Monday, May 23, 2005

 

Interesting Faith Questions

So, I am reading along and I come to this post from new Warnie Winner Eternal Perspectives. It is a great warning about the line between form and function in church -- something I was going to write about this week, but -- too late! Mike is specifically addressing the emerging church movement.
The function of the church is inseparable from the content of its message, emphases, and destiny. The form can and should change, as Moreland says, but the function must be intact if a local church is to keep its lampstand (Rev 2:5). When issues such as the content of the gospel, holiness, and others are compromised - or when a philosophy is adopted that is antithetical to absolute truth - then that church or movement is headed in a perilous direction.
Amen and Amen, but I wonder where the line between form and function lies. Consider modern worship music, for example. I will agree that guitars replacing organs is strictly a form issue. But the very structure of the songs, the repetitive nature of the lyrics, the minimalization of the vocabulary makes me wonder if it does not cross the line. It is "dumbing down" in a real sense.

Which leads me to this post from Adventures In Following Jesus. (HT: Transforming Sermons) Adam is examining the relationship between knowledge, belief and transformation.
Action DOES follow belief. The sad fact is that most Christians don't believe what they know. I was equating "believing" with "knowing", hence my confusion. There is a huge difference. "Knowing" involves holding the right information in your head, and maybe even cognitively agreeing with it. Believing involves ordering your life around the idea as if it were so.
Here is the question that I feel compelled to ask, "Shouldn't genuine knowledge about God create belief of itself?" In other words, "How much does theology matter?"

I think those questions help draw the line between form and function. Consider the music example. No hymn gives a thorough lesson in 5-point Calvinism or any other school of theological thought, but a hymn with really meaty lyrics does make me ponder one point or another. In that pondering I may decide something that turns from knowledge to conviction and from conviction to belief and from belief to transformation. Contrast that to singing "God is awesome" several dozen times. Aside from a certain sonambulistic ecstasy being generated in the group, what has been accomplished?

Which leads us to Adrian Warnock's post from yesterday in which he is wondering what kind of church changes the world. Typical of Adrain, he is leading us into this slowly.

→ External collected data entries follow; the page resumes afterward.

When a (11-20)-oriented surface of ErTlSe<sub>2</sub> in #166 (film thickness 4.1 Å) is calculated with HSE06, the largest spin moment on one atom is 2.973 μB. When Te substituting for Sb in Ga4P3Sb in Amm2 (1 in 4) is calculated with r²SCAN, the lattice constant a is 3.978 Å, the lattice constant b is 7.993 Å, the lattice constant c is 11.30 Å, the mean distance from the doped site to its 4 nearest neighbours is 2.657 Å and the change in volume per atom is 0.829 %. When the (001) surface of HfTaAg in P4/nmm (9.6 Å film) is calculated with MS-PBEl (remark: doubtful: it includes the strain energy of another functional's geometry), the surface energy is 3.41 J/m2. We ran WC on a (10-10)-cut slab of Cs<sub>2</sub>CaCdI<sub>6</sub> (thickness t ≈ 7 Å) and found that its ionization energy is 5.44 eV. We ran BEEF-vdW on the As<sub>S</sub> defect (next to 1 Hf and 2 Zr) in a sheet of HfZrTaS<sub>6</sub> (1 in every 18 substituted) and found that its substitution energy is 2.03 eV. We ran r2SCAN+rVV10 on the Au<sub>Ni</sub> defect (site 1 of 5) in CrFeNi<sub>14</sub> in #123 (1 in every 28 substituted) and found that its substitution energy is 0.50 eV. We ran r²SCAN on the (10-10) surface of CoPtF6 in R-3 (4.3 Å film) and found that its work function is 7.76 eV. When a (010)-oriented surface of ordered Hf<sub>0.5</sub>Zr<sub>1.5</sub>N in #38 (film thickness 11.4 Å) is calculated with HSEsol, the theoretical band gap is 0.00 eV. When the (010) surface of Ca2AgCu2 in C2/c (11.1 Å film) is calculated with HISS, the work function is 3.12 eV. When Co<sub>2</sub>Sb<sub>2</sub>TeS in #4 is calculated with PBEsol, the formation energy is -0.31 eV/atom. When the Nb<sub>W</sub> defect (next to 12 V and 2 W) in V<sub>13</sub>W<sub>3</sub> in #38 (1 in every 6 substituted) is calculated with PBEsol, the density of states within about 0.4 eV of the Fermi level is 1.402 states/eV per atom. When a neutral Hg-on-Zn antisite in CdHg2ZnTe4 in P-4m2 (32-atom cell, from the pure elements) is calculated with r2SCAN+rVV10, the formation energy is 0.70 eV.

First-principles data

PBE0-D3(BJ)//ωB97X-D3(BJ) run on the gas-phase dissociative electron attachment e⁻ + RuFCl3 → RuFCl2 + Cl⁻ (remark: not checked against measurements; a ground state's spin is unsure) finished: thermochemical threshold energy at 0 K = -1.22 eV
PBE0-D3(BJ)//ωB97X-D3(BJ) run on the gas-phase dissociative electron attachment e⁻ + MoOCl4 → MoCl4⁻ + O (remark: not checked against measurements) finished: thermochemical threshold energy at 0 K = 1.75 eV
B2GP-PLYP-D3(BJ)//ωB97X-D3(BJ) run on dissociative electron attachment to gas-phase Al(allyl) yielding allyl⁻ and Al (remark: not checked against measurements) finished: thermochemical threshold energy at 0 K = 2.16 eV
ωB97M-V//ωB97X-D3(BJ) run on gas-phase dissociative ionization e⁻ + AlCl2(NMe2) → AlCl(NMe2)⁺ + Cl + 2 e⁻ (remark: not checked against measurements) finished: thermochemical threshold energy at 0 K = 12.18 eV
ωB97M-V//ωB97X-D3(BJ) run on gas-phase dissociative electron attachment e⁻ + InMe3(NH3) → InMe3⁻ + NH3 (remark: not checked against measurements) finished: thermochemical threshold energy at 0 K = 0.42 eV
CCSD(T)//ωB97X-D3(BJ) run on dissociative electron attachment to gas-phase C2F5CN forming CN⁻ and C2F5, parent molecule: pentafluoropropionitrile (remark: not checked against measurements) finished: thermochemical threshold energy at 0 K = 0.87 eV
r2SCAN-D4//ωB97X-D3(BJ) run on dissociative electron attachment to gas-phase SiH2(NCO) forming NCO⁻ and SiH2 (remark: not checked against measurements) finished: thermochemical threshold energy at 0 K = 0.90 eV
ωB97M-V//ωB97X-D3(BJ) run on gas-phase ion-pair formation e⁻ + SnCl3(OEt) → SnCl2(OEt)⁺ + Cl⁻ + e⁻ (remark: not checked against measurements) finished: thermochemical threshold energy at 0 K = 8.22 eV
CCSD(T)//ωB97X-D3(BJ) run on the gas-phase dissociative electron attachment e⁻ + HfCpCl2 → HfCl2⁻ + Cp (remark: not checked against measurements) finished: thermochemical threshold energy at 0 K = 3.29 eV
CCSD(T)//ωB97X-D3(BJ) run on dissociation of an isolated CuHCl molecule into CuCl and H⁻ upon capture of a free electron (remark: not checked against measurements) finished: thermochemical threshold energy at 0 K = 0.66 eV
B2GP-PLYP-D3(BJ)//ωB97X-D3(BJ) run on gas-phase dissociative ionization e⁻ + Se(NHMe)2 → Se(NHMe)⁺ + NHMe + 2 e⁻ (remark: not checked against measurements) finished: thermochemical threshold energy at 0 K = 10.08 eV
ωB97M-V//ωB97X-D3(BJ) run on gas-phase dissociative ionization e⁻ + RuMe(CO)2 → RuMe(CO)⁺ + CO + 2 e⁻ (remark: not checked against measurements) finished: thermochemical threshold energy at 0 K = 8.94 eV
CCSD(T)//ωB97X-D3(BJ) run on EI fragmentation pathway RhS + e⁻ → Rh⁺ + S + 2e⁻ (gas phase) (remark: not checked against measurements; a large triples correction; an atom's spin-orbit lowering may be too small) finished: thermochemical threshold energy at 0 K = 10.99 eV
PBE0-D3(BJ)//ωB97X-D3(BJ) run on gas-phase ion-pair formation e⁻ + HfCl3(Me-amd) → HfCl2(Me-amd)⁺ + Cl⁻ + e⁻, Me-amd: N,N'-dimethylacetamidinato (remark: not checked against measurements) finished: thermochemical threshold energy at 0 K = 7.04 eV
ωB97M-V//ωB97X-D3(BJ) run on the gas-phase ion-pair formation e⁻ + BH(NMe3) → BH⁻ + NMe3⁺ + e⁻ (remark: not checked against measurements; a ground state's spin is unsure) finished: thermochemical threshold energy at 0 K = 8.64 eV
r2SCAN-D4//ωB97X-D3(BJ) run on the gas-phase ion-pair formation e⁻ + PH(tBu) → P(tBu)⁺ (rearranged) + H⁻ + e⁻ (remark: not checked against measurements) finished: thermochemical threshold energy at 0 K = 9.50 eV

He begins by asking which of these quotes most accurately reflects your image of the church.
1. "A church is a large, bureaucratic, and hierarchical religious organization, which typically recruits from the upper and middle classes. It has a priesthood, sacraments, and formal liturgy. Lay participation, especially in worship, is not necessarily encouraged.? (From Oxford Reference Online)

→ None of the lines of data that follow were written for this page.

At the MACE-MPA-0+D3(BJ) (machine-learned potential) level, ordered CdSi₀.₅Ge₀.₅N₂ (#82) shows a volume of 12.5 Å³ per atom.
According to DFT-PBEsol, Al₂Cs₂P₂S (#12) has a computed minimum direct band gap of 1.981 eV.
According to DFT-PBEsol, Mn3ZnO4 (P-43m) (remark: not the ground state) has a bulk modulus K of 133 GPa.
At the PET-OMAD-S (machine-learned potential) level, Si2Se3S (C2) shows a volume of 24.5 Å³ per atom.
According to DFT-HSE06, ordered Sr₀.₅Ca₀.₅ZrO₃ (#44) has a lowest zone-center optical phonon frequency (negative if imaginary) of 32.21 cm^-1.
At the DFT-PBEsol level, LaIn2NC2 (P-3m1) shows a ΔEf of 0.69 eV per atom.
At the DFT-PBEsol level, Zn₃Te₂Se (#71) shows a volume of 21.2 Å³ per atom.
At the rVV10 level, AgSr₂LiO₄ (#123) shows a me* of 1.00 mₑ.
According to DFT-PBEsol, B₃As₂Sb (#119) has a lowest zone-center optical phonon frequency (negative if imaginary) of 132.2 cm^-1, a mean κ_lat (T = 300 K) of 288.5 W m⁻¹ K⁻¹, an in-plane (⊥ c) lattice thermal conductivity at 300 K of 350.3 W m⁻¹ K⁻¹ and a Tr(κL)/3 at 300 K with zero isotopic mass variance of 347.4 W m⁻¹ K⁻¹.
At the DFT-HSE06 level, InAl2P3 (Imm2) (at 3 GPa) shows a computed minimum direct band gap of 2.293 eV.
According to SevenNet-0 (machine-learned potential), HgBeGeS₄ (#82) (on the lattice of BeHgGeSe4) has a lowest zone-center optical phonon frequency (negative if imaginary) of 44.97 cm^-1.
At the DFT-HSE06 level, CaBa2Br6 (R-3m) shows a computed band-gap energy of 5.22 eV.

low-density amorphous InGaZnO$_4$ (5.53 g/cm³), Ga atom (bonded to 4 O; 3.86 Å from the defect) at an O vacancy holding two H (charge +2; as one H on metal and a hydroxyl; the missing O was bonded to 2 In, 1 Ga and 1 Zn; nearest metals Ga at 1.7 Å, Zn at 2.0 Å, In at 2.6 Å, In at 2.9 Å and Ga at 3.1 Å) | r2SCAN (remark: such values missed their lab check; a learned potential made the glass) | quadrupole interaction constant C_Q of the ⁷¹Ga nucleus -7.1 MHz | asymmetry η$_Q$ of the quadrupole coupling tensor 0.62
r2SCAN+D3(BJ) predicts that MoSSe in Cm has a CBM effective mass of 0.71 m₀. PBE+D3 predicts that a sheet of SnHgSe₂ in Cm, no. 8 (4-layer-thick film) has a CBM effective mass of 0.22 m₀. DFT (PBE) predicts that SnGeSi14 in Cm (remark: doubtful: the gap is so narrow that the bands may be inverted) has a CBM effective mass of 0.26 m₀. DFT (PBEsol) predicts that HfZrTiGeO₈ in P222, no. 16 (remark: doubtful) has a CBM effective mass of 2.38 m₀. DFT-LDA gives Li₆VBr₂Cl₆ in Fm3̄m, no. 225 a CBM effective mass of 1.26 m₀. DFT (PBE) predicts that AlInGa₂Zn₂O₈ in Pm, no. 6 has a CBM effective mass of 0.24 m₀. r2SCAN meta-GGA gives Cs₂LiAgCl₄ in P4mm, no. 99 a CBM effective mass of 0.40 m₀. GLLB-SC gives AuAsP₂Se₇ in C2, no. 5 a CBM effective mass of 0.44 m₀. SCAN predicts that CsCrAs₂Te₇ in C2, no. 5 (remark: doubtful) has a CBM effective mass of 0.26 m₀. GLLB-SC gives Sn₃SSe₅ in R3, no. 146 a CBM effective mass of 0.30 m₀. DFT (PBEsol) gives Al₅InP₃As₃ in Pm, no. 6 a CBM effective mass of 0.32 m₀. DFT (PBE) gives Mg₂Sc₂InGaC₄ in I4̄2m, no. 121 a CBM effective mass of 0.22 m₀. vdW-DF-cx gives Sc₂InGa₂N₅ in Cm, no. 8 a CBM effective mass of 0.20 m₀. DFT-LDA gives LiNbO3 in C2/m a CBM effective mass of 1.21 m₀. DFT-LDA gives a sheet of Bi₂Te₂S in R3̄m, no. 166 (layer number N = 1) a CBM effective mass of 0.08 m₀. DFT (PBEsol) predicts that InGaAl₃Sb₅ in Cm, no. 8 has a CBM effective mass of 0.05 m₀. rVV10 predicts that HfGeW₂O₁₀ in Pmm2, no. 25 (remark: doubtful: the gap is so narrow that the bands may be inverted) has a CBM effective mass of 0.29 m₀. r2SCAN meta-GGA predicts that Sb₈Se₃S₉ in Pm, no. 6 has a CBM effective mass of 0.44 m₀. PBE+D3(BJ) predicts that H4MgCdO4 in C2/m has a CBM effective mass of 0.37 m₀. PW91 gives Li₂PtH₄ in I4/mmm, no. 139 a CBM effective mass of 0.36 m₀. optB88-vdW predicts that Sn5S7Se3 in Cm (remark: doubtful) has a CBM effective mass of 0.44 m₀. r2SCAN+D3(BJ) predicts that SrZnOS in Cmcm, no. 63 has a CBM effective mass of 0.41 m₀. DFT (PBE) predicts that K2NaLiAu4S4 in Imm2 (remark: doubtful) has a CBM effective mass of 1.55 m₀. PBE+D3 predicts that a sheet of In₆Se₅S in Cm, no. 8 (2-layer-thick film) has a CBM effective mass of 0.16 m₀. DFT-LDA predicts that Cs₂SnBr₃I₃ in Fmm2, no. 42 has a CBM effective mass of 0.31 m₀. DFT (PBE) predicts that HfZrSiGeO₈ in I4̄m2, no. 119 has a CBM effective mass of 0.76 m₀. RPBE predicts that ScInAl₂N₄ in Pm, no. 6 has a CBM effective mass of 0.26 m₀. DFT-LDA predicts that MgCd₄ZnSe₅S in Pm, no. 6 has a CBM effective mass of 0.09 m₀. DFT (PBE) predicts that Cd8Se4TeS3 in R3m has a CBM effective mass of 0.07 m₀. r2SCAN meta-GGA predicts that PbSrSn₂O₆ in P4/mmm, no. 123 has a CBM effective mass of 0.26 m₀. r2SCAN+D3(BJ) predicts that Bi₂Sb₂Se₃Te₃ in Pm, no. 6 (remark: doubtful: the gap is so narrow that the bands may be inverted) has a CBM effective mass of 0.21 m₀. GLLB-SC predicts that a sheet of Ga2TeSe in P63mc (3 layers) (remark: doubtful) has a CBM effective mass of 0.16 m₀.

Simulation summary

formula  symmetry  system  theory  remark  substitution energy E_sub [eV]
mullite-type Fe4Bi2O9  -  As replacing Bi (As_Bi), sublattice concentration 1/4  DFT-r2SCAN  not the ground state  0.10
Al3PAsSb  C2221  Sn replacing Al (Sn_Al) (next to 2 P and 2 Sb), sublattice concentration 1/12  r²SCAN+rVV10  doubtful: it includes the strain energy of another functional's geometry  1.72
Al3V12Ge  Pmmm  Ga replacing Al (Ga_Al) (site 2 of 2), sublattice concentration 1/6  r²SCAN-L  doubtful: it includes the strain energy of another functional's geometry  -0.07
AlCo2Si2  P-3m1  As replacing Si (As_Si), sublattice concentration 1/18  DFT (LDA)  doubtful: it includes the strain energy of another functional's geometry  1.02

Simulation summary

We ran r²SCAN on O substituting for Cl (OCl) in B2 KCl (Pm3̄m, no. 221) (1 of 16 replaced) and found that its lattice parameter a is 3.747 angstrom, its doped-site bond distance d_avg, averaged over the 8 nearest neighbours is 3.158 angstrom and its per-atom volume change ΔV/V_0 is -1.712 %.
When GaAlNP (P3m1, no. 156) (biaxially strained by -1% in the ordered crystal's own (0001) plane) is calculated with DFT-LDA, the lattice parameter a is 3.420 angstrom and the lattice parameter c is 11.40 angstrom.
We ran GGA-PBE on Ge substituting for P in BP (R-3m) (3.12% Ge) and found that its lattice parameter a is 3.227 angstrom, its lattice parameter c is 15.81 angstrom, its doped-site bond distance d_avg, averaged over the 4 nearest neighbours is 2.113 angstrom and its per-atom volume change ΔV/V_0 is 0.589 %.
When ordered Ge₂.₅Si₀.₅N₄ (R3̄m, no. 166) is calculated with r²SCAN, the lattice parameter a is 5.761 angstrom and the lattice parameter c is 14.09 angstrom.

DFT results

DFT-LDA run on InScMn2O6 (indium scandium manganese oxide) (space group P-3m1) finished: electronic DOS in a window of about ±0.2 eV centered on the Fermi energy = 0.149 states/eV per atom, spin polarization P close to the Fermi level = -2.43 %, maximum atom-resolved spin moment = 3.688 μB
DFT (PBEsol) run on TaWS4 (tantalum tungsten sulfide), atomically thin sheet, uniaxial strain of -0.75% in the sheet plane, transverse to the shortest primitive vector finished: electronic DOS in a window of about ±0.2 eV centered on the Fermi energy = 0.414 states/eV per atom, E_strain = 0.752 meV atom⁻¹, uniaxial membrane stress (negative in compression) = -0.960 N/m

PET-OMat-S (machine-learned potential) run on Ag1 Au1 K2 S2 [P6̄m2], P6̄m2 ordering, 50% unlike pairs finished: energy per atom referenced to the P6̄m2-ordered phase with 0% unlike pairs = 4.261 meV atom⁻¹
Computed values

When fluorine substituting for oxygen in amorphous InGaZnO4 with a low density of 5.24 g/cm³ (at an O site originally bonded to Ga at 1.83 Å, Zn at 1.98 Å, In at 2.05 Å) is calculated with HSE06 (relaxed in HSE06) (remark: a learned potential made the glass; not checked against measurements; one site in one model; includes a lasting rearrangement of the glass), the trap depth E_c − E_t (1+/1−) is -0.15 eV. We ran HSE06 on interstitial H in amorphous In-Zn-O with an In/Zn atomic ratio of 1/1 (162-atom sample no. 3) (remark: a learned potential made the glass; not checked against measurements; the RPA puts such levels lower in energy) and found that its conduction band minimum minus the (+1/-1) transition level from the lowest formation energy over sites in each charge state (only the hydride included for -1) is -1.32 eV and its E_C − ε(+1/-1) with each charge state at its lowest-energy site is -1.09 eV.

2. "I love the local church, I believe in its potential and power. I see it as the hope of the world . . . There is nothing like the local church when it's working right. It transforms lives heart by heart, soul by soul, life by life. That's why the most important thing I can do is to lay down my heart for the cause of Christ.." Bill Hybels
There is no question that the emerging and other church movements are a direct effort to move from quote 1 to quote 2. I; however, think both of these quotes quite well describe my feelings about the church. Institutions, by their very nature, and the sinfulness of those that are in them move inexorably and inevitably towards quote 1. Fortunately, God is at work in many individuals souls in that institution and they inevitably reverberate with quote 2.

Sacraments, liturgy and the concept of priesthood matter. (I don't know about all that class stuff - he's in England, I think that is more their issue than ours.) Sacraments and liturgy matter because they preserve the important ideas about our faith in a fashion that is in fact accessible to all. Ever ask yourself why icons and litury -- because nearly universal literacy is a relatively recent development. Eer wonder why the staid and highly liturgical Roman church is growing so fast in the third world -- because of its accessibility to the less literate that remain there. Those ideas matter because, as we have seen, ideas lead to belief which leads to transformation.

Church movements and schism happen. They happen when the underlying institution become so corrupt that they are viewed as irredeemable. Yet even the 16th century reformation ultimately resulted in redemption of the Roman church. I am not sure we are at the point of irredeemable corruption yet. Stale -- oh yeah. Form often without function -- yeah. But the form is what has preserved the ideas that lead to transformation. I am wondering if we really need a movement, or just a revival?